INSTRUCTIONS FOR THE TASK: List every prerequisite in the text below on deploying JumpStart models with the AWS CDK, including versions where given.

TEXT:
BEGIN

In this post, we show how to deploy image and text generative AI models from JumpStart using the AWS Cloud Development Kit (AWS CDK). The AWS CDK is an open-source software development framework to define your cloud application resources using familiar programming languages like Python.

We use the Stable Diffusion model for image generation and the FLAN-T5-XL model for natural language understanding (NLU) and text generation from Hugging Face in JumpStart.

Solution overview

The web application is built on Streamlit, an open-source Python library that makes it easy to create and share beautiful, custom web apps for ML and data science. We host the web application using Amazon Elastic Container Service (Amazon ECS) with AWS Fargate and it is accessed via an Application Load Balancer. Fargate is a technology that you can use with Amazon ECS to run containers without having to manage servers or clusters or virtual machines. The generative AI model endpoints are launched from JumpStart images in Amazon Elastic Container Registry (Amazon ECR). Model data is stored on Amazon Simple Storage Service (Amazon S3) in the JumpStart account. The web application interacts with the models via Amazon API Gateway and AWS Lambda functions as shown in the following diagram.

API Gateway provides the web application and other clients a standard RESTful interface, while shielding the Lambda functions that interface with the model. This simplifies the client application code that consumes the models. The API Gateway endpoints are publicly accessible in this example, allowing for the possibility to extend this architecture to implement different API access controls and integrate with other applications.

In this post, we walk you through the following steps:

1. Install the AWS Command Line Interface (AWS CLI) and AWS CDK v2 on your local machine.
2. Clone and set up the AWS CDK application.
3. Deploy the AWS CDK application.
4. Use the image generation AI model.
5. Use the text generation AI model.
6. View the deployed resources on the AWS Management Console.

We provide an overview of the code in this project in the appendix at the end of this post.

Prerequisites

You must have the following prerequisites:

• An AWS account
• The AWS CLI v2
• Python 3.6 or later
• node.js 14.x or later
• The AWS CDK v2
• Docker v20.10 or later

You can deploy the infrastructure in this tutorial from your local computer or you can use AWS Cloud9 as your deployment workstation. AWS Cloud9 comes pre-loaded with AWS CLI, AWS CDK and Docker. If you opt for AWS Cloud9, create the environment from the AWS console.

The estimated cost to complete this post is $50, assuming you leave the resources running for 8 hours. Make sure you delete the resources you create in this post to avoid ongoing charges.

END

DATA FOR REVIEW:
BEGIN

DFT results

Formula  Symmetry  Functional  Result
AcBr2F  P63/mmc  DFT (r2SCAN)  electronic permittivity by r2SCAN 3.21
orthorhombic Ho<sub>2</sub>TaNbC<sub>4</sub>  Imma, no. 74  DFT (r2SCAN)  energy of formation -0.64 eV per atom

* NbAl12 (Im-3), neutral Al interstitial, 26-atom cell, Al-rich: PBEsol (remark: doubtful) energy of formation 1.48 eV
* rock-salt sodium bromide, (110) surface, 10.5 Å thick layer: LDA surface energy γ 0.37 J/m2; vs measured: NaBr (Fm-3m): surface energy 0.178 J/m² ((001) face, extrapolated to 0 K, cleavage or contact angle)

END

SOLUTION TO THE EXERCISE:
- An AWS account
- The AWS CLI v2
- Python 3.6 or later
- node.js 14.x or later
- The AWS CDK v2
- Docker v20.10 or later